Question

Two cards are drawn randomly from a pack of 52 playing cards one after the other with replacement. If A is the event of drawing a face card in the first draw and B is the event of drawing a clubs card in the second draw, then $P\left(\frac{B}{A}\right)=$

• A. $\frac{11}{12}$
• B. $\frac{12}{13}$
• C. $\frac{3}{4}$
• D. $\frac{1}{4}$

Hint:

The keywords "with replacement" are crucial in probability problems involving sequential draws. They almost always signify that the events are independent. For independent events A and B, remember that $P(A|B) = P(A)$ and $P(B|A) = P(B)$.

Answer 1

The Correct Option is D

Step 1: Understanding the Concept
The problem asks for a conditional probability, $P(B|A)$, which is the probability of event B occurring given that event A has already occurred. However, the draws are made "with replacement". This implies that the outcome of the first draw does not affect the outcome of the second draw. Therefore, the events A and B are independent.
Step 2: Key Formula or Approach
For two independent events A and B, the conditional probability of B given A is simply the probability of B. \[ P(B|A) = P(B) \] We need to calculate the probability of event B, which is drawing a clubs card in the second draw.
Step 3: Detailed Explanation
Event A: Drawing a face card in the first draw. A standard deck has 52 cards. Face cards are Jack (J), Queen (Q), King (K).
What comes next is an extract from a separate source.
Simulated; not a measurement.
{"material": "Al₀.₇₅Ga₀.₂₅N/Al₀.₉₃₇₅Ga₀.₀₆₂₅N on AlN(0001)", "family": "junctions of wurtzite nitrides and oxides", "design": {"substrate": "AlN", "face": "0001", "first": "Al0.75Ga0.25N", "second": "Al0.9375Ga0.0625N"}, "junction": "Al₀.₇₅Ga₀.₂₅N/Al₀.₉₃₇₅Ga₀.₀₆₂₅N on AlN(0001)", "substrate": "AlN", "face": "0001", "method": "VASP. Each layer is strained to the substrate's lattice and relaxed in r²SCAN+rVV10. Its band edges are HSE06's, plus the shift that spin–orbit coupling gives the valence edge in r²SCAN. A superlattice of the two, relaxed in r²SCAN, lines them up. An alloy's conduction edge is the centre of its lowest unfolded valley.", "check_against_measurements": {"summary": "Against ten measured wurtzite junctions, all with GaN or ZnO as one side, changes in the barrier for holes were worse than predicting none. That comes from ScAlN on GaN, which missed a second-hand value (Jin et al., 2020, as quoted by Lonergan et al., 2026) by 0.79 eV. Our DFT code gives the same barrier within 0.01, and the cause is unchecked. Scandium was left out of these rules after that was seen. The other nine missed by 0.07 on average, where their measured barriers average only 0.11 and none is over 0.25, so they miss the bar too. Of four barriers for electrons, two came out at about half the measured value, and one at over twice it. Larger barriers are unchecked, and the gaps weren't scored.", "properties": {"barrier for electrons": {"bar": "missed, with only four measured junctions against the six needed, which were 0.18 eV off on barriers that average 0.33", "least_change_taken_as_resolved": "0.35 eV"}, "barrier for holes": {"bar": "missed, with an error in a change of 0.25 eV, or 0.09 without one junction with scandium, where predicting no change has 0.17 and the bar is half of that", "least_change_taken_as_resolved": "0.35 eV"}}, "failed": {"barrier for holes, counting one junction with scandium, which was then left out of the family": "an error in a change of 0.25 eV, against a bar of 0.09 and 0.17 for predicting no change"}}, "limits": "The atoms are at rest and the interfaces abrupt. Each layer is taken as coherent and uniform, whether or not it could be grown so. This method's gaps are mostly too small, by up to about 0.3 eV in cubic III–V compounds, 0.5 in cubic II–VI ones and 0.9 in ZnO, so it can close a narrow gap that is really open. On this polar face the layers' polarisation gives them fields. The barriers are the steps at the interfaces, without those. An alloy's small cell can split its top valence bands without any strain, which lifts its valence edge. The small cell also mixes the valleys, so the conduction edge can lie 0.3 eV above the cell's lowest level, and is then uncertain by about 0.1. The line-up is the mean over two cuts of the alloy's cell, of which the first is shown.", "definition": "A barrier is the step in energy that a carrier meets in passing from the first layer into the second, as the mean of the superlattice's two interfaces. For electrons it is the second layer's conduction edge less the first's, and for holes the first layer's valence edge less the second's.", "barriers_eV": {"HSE06": {"electrons": 0.329, "holes": 0.1}, "HSE06 with spin–orbit coupling": {"electrons": 0.329, "holes": 0.103}}, "alignment_as_calculated": "of type I, with both carriers in the first layer, though its smaller barrier is near enough to zero for the method's error to change the type", "fields_along_0001_in_the_superlattices_layers_MV_per_cm": [-1.7, 1.2], "first_layer": {"material": "Al0.75Ga0.25N", "cell": "one special quasirandom structure of 32 atoms", "unstrained_a_by_Vegards_law_A": 3.122, "mean_strain_in_plane_percent": -0.64, "strain_along_growth_axis_percent": 0.47, "mean_tensile_stress_in_plane_GPa": -2.9, "mean_bond_lengths_A": {"Al–N": 1.885, "Ga–N": 1.936}, "band_gap_eV": {"HSE06": 5.045, "HSE06 with spin–orbit coupling": 5.042}, "HSE06_valleys_above_conduction_edge_eV": {"Γ": [0.0], "U": [1.04, 1.05, 1.03], "K": [1.27], "M": [1.9, 1.92, 1.9]}, "r2SCAN_splitting_of_top_two_valence_bands_by_strain_and_the_cells_low_symmetry_eV": 0.013, "structure_before_relaxing": {"cell_A": [[6.204, 0.0, 0.0], [-3.102, 5.373, 0.0], [0.0, 0.0, 10.085]], "symbols": ["Al", "N", "Al", "N", "Al", "N", "Ga", "N", "Al", "N", "Ga", "N", "Al", "N", "Al", "N", "Al", "N", "Al", "N", "Al", "N", "Ga", "N", "Al", "N", "Al", "N", "Ga", "N", "Al", "N"], "positions_A": [[-0.0, 1.791, 1.261], [-0.0, 1.791, 3.152], [1.551, 0.895, 3.782], [1.551, 0.895, 0.63], [-0.0, 1.791, 6.303], [-0.0, 1.791, 8.194], [1.551, 0.895, 8.824], [1.551, 0.895, 5.673], [-1.551, 4.477, 1.261], [-1.551, 4.477, 3.152], [-0.0, 3.582, 3.782], [-0.0, 3.582, 0.63], [-1.551, 4.477, 6.303], [-1.551, 4.477, 8.194], [-0.0, 3.582, 8.824], [-0.0, 3.582, 5.673], [3.102, 1.791, 1.261], [3.102, 1.791, 3.152], [4.653, 0.895, 3.782], [4.653, 0.895, 0.63], [3.102, 1.791, 6.303], [3.102, 1.791, 8.194], [4.653, 0.895, 8.824], [4.653, 0.895, 5.673], [1.551, 4.477, 1.261], [1.551, 4.477, 3.152], [3.102, 3.582, 3.782], [3.102, 3.582, 0.63], [1.551, 4.477, 6.303], [1.551, 4.477, 8.194], [3.102, 3.582, 8.824], [3.102, 3.582, 5.673]]}, "structure_after_relaxing": {"cell_A": [[6.204, 0.0, 0.0], [-3.102, 5.373, 0.0], [0.0, 0.0, 10.094]], "symbols": ["Al", "N", "Al", "N", "Al", "N", "Ga", "N", "Al", "N", "Ga", "N", "Al", "N", "Al", "N", "Al", "N", "Al", "N", "Al", "N", "Ga", "N", "Al", "N", "Al", "N", "Ga", "N", "Al", "N"], "positions_A": [[0.001, 1.794, 1.264], [0.003, 1.752, 3.15], [1.551, 0.893, 3.774], [1.554, 0.898, 0.689], [0.001, 1.785, 6.287], [-0.001, 1.828, 8.176], [1.553, 0.898, 8.829], [1.551, 0.891, 5.681], [-1.554, 4.474, 1.252], [-1.586, 4.497, 3.14], [-0.002, 3.583, 3.773], [-0.003, 3.579, 0.644], [-1.557, 4.478, 6.299], [-1.554, 4.439, 8.198], [-0.007, 3.58, 8.833], [-0.033, 3.565, 5.714], [3.1, 1.797, 1.276], [3.099, 1.792, 3.172], [4.653, 0.896, 3.762], [4.65, 0.9, 0.701], [3.102, 1.793, 6.272], [3.102, 1.832, 8.163], [4.65, 0.906, 8.843], [4.654, 0.93, 5.659], [1.553, 4.471, 1.249], [1.585, 4.493, 3.144], [3.104, 3.582, 3.765], [3.105, 3.576, 0.64], [1.559, 4.478, 6.307], [1.553, 4.441, 8.259], [3.108, 3.578, 8.835], [3.137, 3.566, 5.654]]}}, "second_layer": {"material": "Al0.9375Ga0.0625N", "cell": "one special quasirandom structure of 32 atoms", "unstrained_a_by_Vegards_law_A": 3.107, "mean_strain_in_plane_percent": -0.16, "strain_along_growth_axis_percent": 0.13, "mean_tensile_stress_in_plane_GPa": -0.7, "mean_bond_lengths_A": {"Al–N": 1.887, "Ga–N": 1.938}, "band_gap_eV": {"HSE06": 5.474, "HSE06 with spin–orbit coupling": 5.474}, "HSE06_valleys_above_conduction_edge_eV": {"Γ": [0.0], "U": [0.77, 0.77, 0.77], "K": [0.87], "M": [1.62, 1.62, 1.62]}, "r2SCAN_splitting_of_top_two_valence_bands_by_strain_and_the_cells_low_symmetry_eV": 0.139, "structure_before_relaxing": {"cell_A": [[6.204, 0.0, 0.0], [-3.102, 5.373, 0.0], [0.0, 0.0, 9.976]], "symbols": ["Al", "N", "Al", "N", "Al", "N", "Al", "N", "Al", "N", "Al", "N", "Al", "N", "Al", "N", "Al", "N", "Al", "N", "Al", "N", "Al", "N", "Al", "N", "Al", "N", "Al", "N", "Ga", "N"], "positions_A": [[-0.0, 1.791, 1.247], [-0.0, 1.791, 3.117], [1.551, 0.895, 3.741], [1.551, 0.895, 0.623], [-0.0, 1.791, 6.235], [-0.0, 1.791, 8.105], [1.551, 0.895, 8.729], [1.551, 0.895, 5.611], [-1.551, 4.477, 1.247], [-1.551, 4.477, 3.117], [-0.0, 3.582, 3.741], [-0.0, 3.582, 0.623], [-1.551, 4.477, 6.235], [-1.551, 4.477, 8.105], [-0.0, 3.582, 8.729], [-0.0, 3.582, 5.611], [3.102, 1.791, 1.247], [3.102, 1.791, 3.117], [4.653, 0.895, 3.741], [4.653, 0.895, 0.623], [3.102, 1.791, 6.235], [3.102, 1.791, 8.105], [4.653, 0.895, 8.729], [4.653, 0.895, 5.611], [1.551, 4.477, 1.247], [1.551, 4.477, 3.117], [3.102, 3.582, 3.741], [3.102, 3.582, 0.623], [1.551, 4.477, 6.235], [1.551, 4.477, 8.105], [3.102, 3.582, 8.729], [3.102, 3.582, 5.611]]}, "structure_after_relaxing": {"cell_A": [[6.204, 0.0, 0.0], [-3.102, 5.373, 0.0], [0.0, 0.0, 9.979]], "symbols": ["Al", "N", "Al", "N", "Al", "N", "Al", "N", "Al", "N", "Al", "N", "Al", "N", "Al", "N", "Al", "N", "Al", "N", "Al", "N", "Al", "N", "Al", "N", "Al", "N", "Al", "N", "Ga", "N"], "positions_A": [[0.0, 1.791, 1.232], [0.0, 1.791, 3.129], [1.549, 0.896, 3.728], [1.552, 0.895, 0.638], [0.0, 1.791, 6.221], [0.0, 1.791, 8.125], [1.551, 0.896, 8.717], [1.548, 0.897, 5.622], [-1.545, 4.481, 1.244], [-1.548, 4.479, 3.139], [0.0, 3.58, 3.728], [-0.0, 3.583, 0.638], [-1.549, 4.479, 6.21], [-1.517, 4.497, 8.103], [-0.0, 3.581, 8.717], [0.0, 3.578, 5.622], [3.102, 1.784, 1.244], [3.102, 1.788, 3.139], [4.655, 0.896, 3.728], [4.652, 0.895, 0.638], [3.102, 1.788, 6.21], [3.102, 1.751, 8.103], [4.653, 0.896, 8.717], [4.656, 0.897, 5.622], [1.545, 4.481, 1.244], [1.548, 4.479, 3.139], [3.102, 3.582, 3.724], [3.102, 3.582, 0.699], [1.549, 4.479, 6.21], [1.517, 4.497, 8.103], [3.102, 3.582, 8.725], [3.102, 3.582, 5.625]]}}, "superlattice_before_relaxing": {"cell_A": [[6.204, 0.0, 0.0], [-3.102, 5.373, 0.0], [0.0, 0.0, 30.109]], "symbols": ["Al", "N", "Al", "N", "Al", "N", "Ga", "N", "Al", "N", "Ga", "N", "Al", "N", "Al", "N", "Al", "N", "Al", "N", "Al", "N", "Ga", "N", "Al", "N", "Al", "N", "Ga", "N", "Al", "N", "Al", "N", "Al", "N", "Al", "N", "Ga", "N", "Al", "N", "Al", "N", "Al", "N", "Al", "N", "Al", "N", "Al", "N", "Al", "N", "Al", "N", "Al", "N", "Al", "N", "Al", "N", "Al", "N", "Al", "N", "Al", "N", "Al", "N", "Al", "N", "Al", "N", "Al", "N", "Al", "N", "Ga", "N", "Al", "N", "Al", "N", "Al", "N", "Al", "N", "Al", "N", "Al", "N", "Al", "N", "Al", "N"], "positions_A": [[0.001, 1.794, 1.264], [0.003, 1.752, 3.15], [1.551, 0.893, 3.774], [1.554, 0.898, 0.689], [0.001, 1.785, 6.287], [-0.001, 1.828, 8.176], [1.553, 0.898, 8.829], [1.551, 0.891, 5.681], [-1.554, 4.474, 1.252], [-1.586, 4.497, 3.14], [-0.002, 3.583, 3.773], [-0.003, 3.579, 0.644], [-1.557, 4.478, 6.299], [-1.554, 4.439, 8.198], [-0.007, 3.58, 8.833], [-0.033, 3.565, 5.714], [3.1, 1.797, 1.276], [3.099, 1.792, 3.172], [4.653, 0.896, 3.762], [4.65, 0.9, 0.701], [3.102, 1.793, 6.272], [3.102, 1.832, 8.163], [4.65, 0.906, 8.843], [4.654, 0.93, 5.659], [1.553, 4.471, 1.249], [1.585, 4.493, 3.144], [3.104, 3.582, 3.765], [3.105, 3.576, 0.64], [1.559, 4.478, 6.307], [1.553, 4.441, 8.259], [3.108, 3.578, 8.835], [3.137, 3.566, 5.654], [0.001, 1.794, 11.358], [0.003, 1.752, 13.244], [1.551, 0.893, 13.867], [1.554, 0.898, 10.783], [-1.554, 4.474, 11.345], [-1.586, 4.497, 13.233], [-0.002, 3.583, 13.866], [-0.003, 3.579, 10.738], [3.1, 1.797, 11.369], [3.099, 1.792, 13.266], [4.653, 0.896, 13.856], [4.65, 0.9, 10.794], [1.553, 4.471, 11.342], [1.585, 4.493, 13.237], [3.104, 3.582, 13.859], [3.105, 3.576, 10.734], [0.0, 1.791, 16.372], [0.0, 1.791, 18.27], [1.549, 0.896, 18.869], [1.552, 0.895, 15.779], [0.0, 1.791, 21.362], [0.0, 1.791, 23.265], [1.551, 0.896, 23.857], [1.548, 0.897, 20.762], [-1.545, 4.481, 16.385], [-1.548, 4.479, 18.28], [0.0, 3.58, 18.869], [0.0, 3.583, 15.779], [-1.549, 4.479, 21.35], [-1.517, 4.497, 23.243], [0.0, 3.581, 23.857], [0.0, 3.578, 20.762], [3.102, 1.784, 16.385], [3.102, 1.788, 18.28], [4.655, 0.896, 18.869], [4.652, 0.895, 15.779], [3.102, 1.788, 21.35], [3.102, 1.751, 23.243], [4.653, 0.896, 23.857], [4.656, 0.897, 20.762], [1.545, 4.481, 16.385], [1.548, 4.479, 18.28], [3.102, 3.582, 18.865], [3.102, 3.582, 15.839], [1.549, 4.479, 21.35], [1.517, 4.497, 23.243], [3.102, 3.582, 23.865], [3.102, 3.582, 20.766], [0.0, 1.791, 26.351], [0.0, 1.791, 28.249], [1.549, 0.896, 28.848], [1.552, 0.895, 25.758], [-1.545, 4.481, 26.364], [-1.548, 4.479, 28.259], [0.0, 3.58, 28.848], [0.0, 3.583, 25.758], [3.102, 1.784, 26.364], [3.102, 1.788, 28.259], [4.655, 0.896, 28.848], [4.652, 0.895, 25.758], [1.545, 4.481, 26.364], [1.548, 4.479, 28.259], [3.102, 3.582, 28.844], [3.102, 3.582, 25.818]]}, "superlattice_after_relaxing": {"cell_A": [[6.204, 0.0, 0.0], [-3.102, 5.373, 0.0], [0.0, 0.0, 30.109]], "symbols": ["Al", "N", "Al", "N", "Al", "N", "Ga", "N", "Al", "N", "Ga", "N", "Al", "N", "Al", "N", "Al", "N", "Al", "N", "Al", "N", "Ga", "N", "Al", "N", "Al", "N", "Ga", "N", "Al", "N", "Al", "N", "Al", "N", "Al", "N", "Ga", "N", "Al", "N", "Al", "N", "Al", "N", "Al", "N", "Al", "N", "Al", "N", "Al", "N", "Al", "N", "Al", "N", "Al", "N", "Al", "N", "Al", "N", "Al", "N", "Al", "N", "Al", "N", "Al", "N", "Al", "N", "Al", "N", "Al", "N", "Ga", "N", "Al", "N", "Al", "N", "Al", "N", "Al", "N", "Al", "N", "Al", "N", "Al", "N", "Al", "N"], "positions_A": [[0.001, 1.786, 1.247], [0.002, 1.749, 3.139], [1.552, 0.894, 3.762], [1.552, 0.897, 0.648], [0.001, 1.786, 6.279], [-0.001, 1.829, 8.173], [1.553, 0.898, 8.826], [1.551, 0.893, 5.675], [-1.554, 4.48, 1.242], [-1.586, 4.5, 3.133], [-0.003, 3.582, 3.759], [0.001, 3.581, 0.66], [-1.557, 4.479, 6.289], [-1.554, 4.44, 8.195], [-0.007, 3.581, 8.829], [-0.033, 3.565, 5.707], [3.101, 1.79, 1.252], [3.1, 1.79, 3.157], [4.652, 0.898, 3.754], [4.652, 0.897, 0.652], [3.102, 1.794, 6.265], [3.101, 1.833, 8.161], [4.65, 0.907, 8.838], [4.654, 0.932, 5.654], [1.555, 4.479, 1.246], [1.586, 4.497, 3.141], [3.105, 3.581, 3.751], [3.102, 3.579, 0.648], [1.558, 4.478, 6.298], [1.552, 4.442, 8.257], [3.108, 3.579, 8.83], [3.137, 3.566, 5.647], [0.0, 1.795, 11.359], [0.001, 1.755, 13.25], [1.551, 0.895, 13.864], [1.553, 0.898, 10.788], [-1.554, 4.473, 11.347], [-1.586, 4.494, 13.242], [0.0, 3.584, 13.877], [-0.004, 3.58, 10.739], [3.101, 1.798, 11.37], [3.101, 1.794, 13.272], [4.653, 0.894, 13.861], [4.65, 0.901, 10.796], [1.553, 4.472, 11.34], [1.586, 4.493, 13.239], [3.101, 3.582, 13.867], [3.105, 3.576, 10.734], [-0.0, 1.782, 16.375], [-0.0, 1.787, 18.269], [1.551, 0.896, 18.867], [1.55, 0.893, 15.765], [0.0, 1.791, 21.364], [0.0, 1.791, 23.27], [1.55, 0.895, 23.868], [1.55, 0.897, 20.762], [-1.558, 4.481, 16.38], [-1.554, 4.478, 18.275], [0.0, 3.58, 18.861], [0.0, 3.582, 15.829], [-1.548, 4.478, 21.355], [-1.516, 4.497, 23.249], [0.0, 3.581, 23.869], [0.0, 3.579, 20.759], [3.102, 1.79, 16.364], [3.102, 1.791, 18.266], [4.653, 0.896, 18.868], [4.653, 0.893, 15.764], [3.102, 1.787, 21.358], [3.102, 1.751, 23.251], [4.654, 0.895, 23.868], [4.654, 0.897, 20.762], [1.558, 4.481, 16.38], [1.554, 4.478, 18.275], [3.102, 3.58, 18.871], [3.102, 3.583, 15.768], [1.548, 4.478, 21.355], [1.516, 4.497, 23.249], [3.102, 3.582, 23.874], [3.102, 3.58, 20.77], [-0.0, 1.791, 26.369], [-0.0, 1.791, 28.268], [1.552, 0.896, 28.866], [1.551, 0.895, 25.769], [-1.544, 4.48, 26.38], [-1.547, 4.478, 28.275], [0.0, 3.581, 28.873], [0.0, 3.582, 25.77], [3.102, 1.783, 26.378], [3.103, 1.787, 28.271], [4.653, 0.896, 28.868], [4.653, 0.894, 25.769], [1.545, 4.48, 26.38], [1.548, 4.479, 28.275], [3.102, 3.58, 28.861], [3.102, 3.582, 25.83]]}, "run_times": ["r²SCAN+rVV10 relaxation of a strained layer in VASP, 2 runs (32 atoms): 509 to 926 s each on 16 vCPUs (AMD EPYC).", "r²SCAN and HSE06 levels of a strained layer in VASP, 2 runs (32 atoms): 854 to 957 s each on 16 vCPUs (AMD EPYC, Intel Xeon).", "r²SCAN levels of a strained layer, without and with spin–orbit coupling, in VASP, 2 runs (32 atoms): 320 to 460 s each on 16 vCPUs (AMD EPYC, Intel Xeon).", "r²SCAN relaxation of the superlattice in VASP, 2 runs (96 atoms): 597 to 868 s each on 60 vCPUs (Intel Xeon)."]}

There are 4 suits. Number of face cards = $3 \times 4 = 12$. $P(A) = \frac{12}{52} = \frac{3}{13}$. Event B: Drawing a clubs card in the second draw. There are 13 clubs in a deck of 52 cards. $P(B) = \frac{13}{52} = \frac{1}{4}$. The draws are made with replacement. This means after the first card is drawn, it is put back into the deck before the second card is drawn. The deck is restored to its original 52 cards for the second draw. Consequently, the result of the first draw has no influence on the result of the second draw. The events A and B are independent. For independent events, the conditional probability $P(B|A)$ is defined as: \[ P(B|A) = \frac{P(A \cap B)}{P(A)} = \frac{P(A)P(B)}{P(A)} = P(B) \] Therefore, we just need the probability of event B. \[ P(B|A) = P(B) = \frac{13}{52} = \frac{1}{4} \] Step 4: Final Answer
Since the draws are with replacement, the events are independent. The probability of drawing a clubs card in the second draw is independent of the first draw's outcome. Therefore, $P(B|A) = P(B) = \frac{13}{52} = \frac{1}{4}$.